About 71 percent of HNW millennials (those with more than $500,000 in investable assets) are currently using their family’s financial advisor and 63 percent plan on continuing to stick with that advisor, according to results of TD Ameritrade’s Millionaires in the Making study,
Meanwhile, just a little over half of that number of mass affluent Millennial investors (40 percent) are still using their families’ financial advisor and only about 32 percent plan to retain that advisor. And about 49 percent of these less wealthy investors (mass affluent was classified as those with household assets between $50,000 and $150,000) are already using a different financial advisor than their families used.
The study, conducted by The Pert Group on behalf of TD Ameritrade, surveyed 536 investors between the ages of 18 and 39 through a telephone survey conducted in January and February of 2014. The study classified HNW investors as those with more than $500,000 worth of investable assets, potential HNW investors as having $150,000 or more; and mass affluent as having between $50,000 and $149,999.
Previous research conducted by Morgan Stanley and Campden Research in October showed about 49 percent of ultra-high-net-worth individuals under the age of 40 (who come from families with a minimum wealth of $25 million), say they’re extremely or very likely to continue using their parents' advisor. In 2012, a similar Campden survey showed that 62 percent of heirs said they were highly or somewhat likely to fire their parents’ advisor.

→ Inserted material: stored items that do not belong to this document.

Simulation summary

Mg6Sn5Bi(0 0 1) surface in Immm, 14.5 Å thick / r2SCAN+D3(BJ) (remark: doubtful: the cells may differ in a second way, such as a distortion that only some of them made, so their differences needn't come from the stated change) / work function 3.81 eV
YbAu2Si2, (100) film, about 11 Å thick, with Ag for the outermost Au / GGA-PBEsol / work function 4.39 eV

rev-vdW-DF2 gives SiHF3 on Mo(321) (remark: some starts fell apart, so it may be short-lived) a longest F-Si bond length in the adsorbate of 1.61 Å and a Si–H bond distance in the adsorbate of 1.46 Å.
rev-vdW-DF2 gives SiHF3* on Si-terminated NbSi2(10-12) (remark: some starts fell apart, so it may be short-lived) a longest F-Si bond length in the adsorbate of 1.59 Å and a Si–H bond distance in the adsorbate of 1.47 Å.
rev-vdW-DF2 gives SiHF3 adsorbed on Si-terminated TaSi2(10-12) (remark: some starts fell apart, so it may be short-lived) a longest F-Si bond length in the adsorbate of 1.59 Å and a Si–H bond distance in the adsorbate of 1.47 Å.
{"formula": "a-InGaZnO4 at a low density of 5.24 g/cm³", "case": "O vacancy (charge +1; the missing O was bonded to 2 Ga and 1 Zn; nearest metals Ga at 1.8 Å, Ga at 1.8 Å, Zn at 2.2 Å, Ga at 3.2 Å and In at 3.4 Å)", "xc": "HSE06 hybrid DFT", "remark": "not checked against measurements; a learned potential made the glass", "energy with respect to the mean of the two adjacent charge states (positive means this state is never stable) [eV]": 0.82}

infinite-layer FeSrO2 by r2SCAN+U → G-modulus 67.9 GPa, elastic modulus (E) 170 GPa
rhombohedral MgPb2TeO6 (R-3, No. 148) by r2SCAN with spin-orbit coupling → spin splitting at the top of the valence band with the r2SCAN meta-GGA 0.000 meV, r2SCAN-calculated Rashba SOC parameter α of the VB edge 0.00 eV Å, r2SCAN spin splitting at the conduction band minimum 0.000 meV, Rashba parameter at the conduction band minimum (r2SCAN) 0.00 eV Å, valley splitting energy at the top of the valence band with the r2SCAN meta-GGA 0.000 meV
cubic Bi4Pd3Zr3 (I-43d, No. 220) by DFT-PBE → cell volume per atom 22.6 Å³ per atom
rhombohedral P (R-3m, No. 166) by r2SCAN+rVV10 → cell volume per atom 15.9 Å³ per atom [expt.: P (Cmce): volume = 19.03 Å³/atom (293 K, diffraction)]
hexagonal LuHSe (P6_3/mmc, No. 194) by HSEsol → magnetization M 0.00 μB/atom
GdClF (R3m) by r2SCAN+rVV10 (remark: the magnetic order is undecided) → magnetization M 2.67 μB/atom
tetragonal CdCaF4 (P4/mmm, No. 123) by hybrid DFT (HSE06) → computed band gap 6.38 eV
monoclinic Sc2BiSe3I3 (P2_1/m, No. 11) by hybrid DFT (HSE06) → computed lowest direct bandgap 2.53 eV
monoclinic FeMn2F6 (C2/m, No. 12) by r2SCAN+U (remark: the magnetic order is undecided) → magnetization M 0.00 μB/atom
VF2 (P21212) by r2SCAN+U+rVV10 → transport spin polarization for the optimal current direction 0.0 %, maximum altermagnetic splitting ΔE_max 0.00 eV, mean altermagnetic band splitting 0.000 eV, altermagnetic (AM) stabilisation energy ΔE = min(E_non-AM) − min(E_AM) -0.5 meV per magnetic atom
LiBO2 (I-42d) by BEEF-vdW → computed lowest direct bandgap 7.75 eV [expt.: LiBO2 (P21/c): optical gap = 7.56 eV (vacuum-UV transmission cutoff)]
tetragonal CoNa5O2S (P4/mmm, No. 123) by DFT (r2SCAN) → mass density 2.39 g/cm³, energy relative to the most stable decomposition products 6 meV atom⁻¹, atomization energy per atom 3.34 eV atom⁻¹
cubic SnNiMnLi (F-43m, No. 216) by DFT-PBE → mass density 6.93 g/cm³, energy relative to the most stable decomposition products 43 meV atom⁻¹, atomization energy per atom 3.56 eV atom⁻¹, total density of states (TDOS) at E_F 0.18 per eV per atom
monoclinic Au2AgK3Sb2 (C2/m, No. 12) by DFT (r2SCAN) → magnetization M 0.00 μB/atom
CeIr2Al5 (Immm) by DFT (r2SCAN) → magnetization M 0.00 μB/atom
cubic RhHf (Pm-3m, No. 221) by DFT-PBE → magnetization M 0.00 μB/atom
orthorhombic CeBaO3 (Pnma, No. 62), no spin by DFT (r2SCAN) → incompressibility 120 GPa
BaAgP (P-6m2) by DFT-PBEsol → magnetization M 0.00 μB/atom
rhombohedral LiTmTe2O6 (R3, No. 146) by r2SCAN+rVV10 → mass density 5.61 g/cm³
orthorhombic RhMnKS3 (Cmcm, No. 63) by DFT (r2SCAN) → stabilization energy of the most stable spin configuration found, collinear or not, relative to the trial's own configuration 0.0 meV per magnetic atom, noncollinear stabilization energy with the crystal structure held fixed 0.0 meV per magnetic atom, energy lowering from the most stable collinear to a non-collinear spin structure 0.0 meV per magnetic atom, stabilisation energy of non-coplanar magnetic order with respect to the lowest-energy planar or collinear order 0.0 meV per magnetic atom, energy of the FM state above the lowest magnetic order (collinear or noncollinear) 144 meV per magnetic atom, magnetisation μ₀M with spins free to rotate 0.00 T
rhombohedral Be2Ba2O3Te (R32, No. 155) by DFT-PBE → magnetization M 0.00 μB/atom
LiMn3Se4 (I-42m) by DFT (r2SCAN) → site magnetic moment (max.) 4.11 μB, net magnetization 0.00 T, abs((N_↑ − N_↓)/(N_↑ + N_↓)) at E_F 0.0 %, E(lowest non-FM order) − E(FM) -8 meV per magnetic atom
rhombohedral AlBiO3 (R3c, No. 161) by r2SCAN+D4 → mass density 8.57 g/cm³, energy relative to the most stable decomposition products 38 meV atom⁻¹ [expt.: density = 8.201 g/cm³ (perovskite, from unit-cell volume)]
tetragonal SnK2O2F2 (I4/mmm, No. 139) by r2SCAN+rVV10 → magnetization M 0.00 μB/atom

Going back even further, a 2009 study by Rothstein Kass found 86 percent of heirs with family offices said they planned to fire their parents’ advisor. In fact, the notion of children walking away from their parents’ financial advisors upon inheritance is ingrained in so much of the industry literature, it’s become for many an unquestionable fact.
“As you move down the wealth spectrum, while the problems are the same, their advisors are less able to afford the training they need on how to connect,” Vic Preisser, founding director of the Institute for Preparing Heirs, told WealthManagement.com in October. “The advisors to the very wealthy can afford to get the training on how to connect with the heirs.”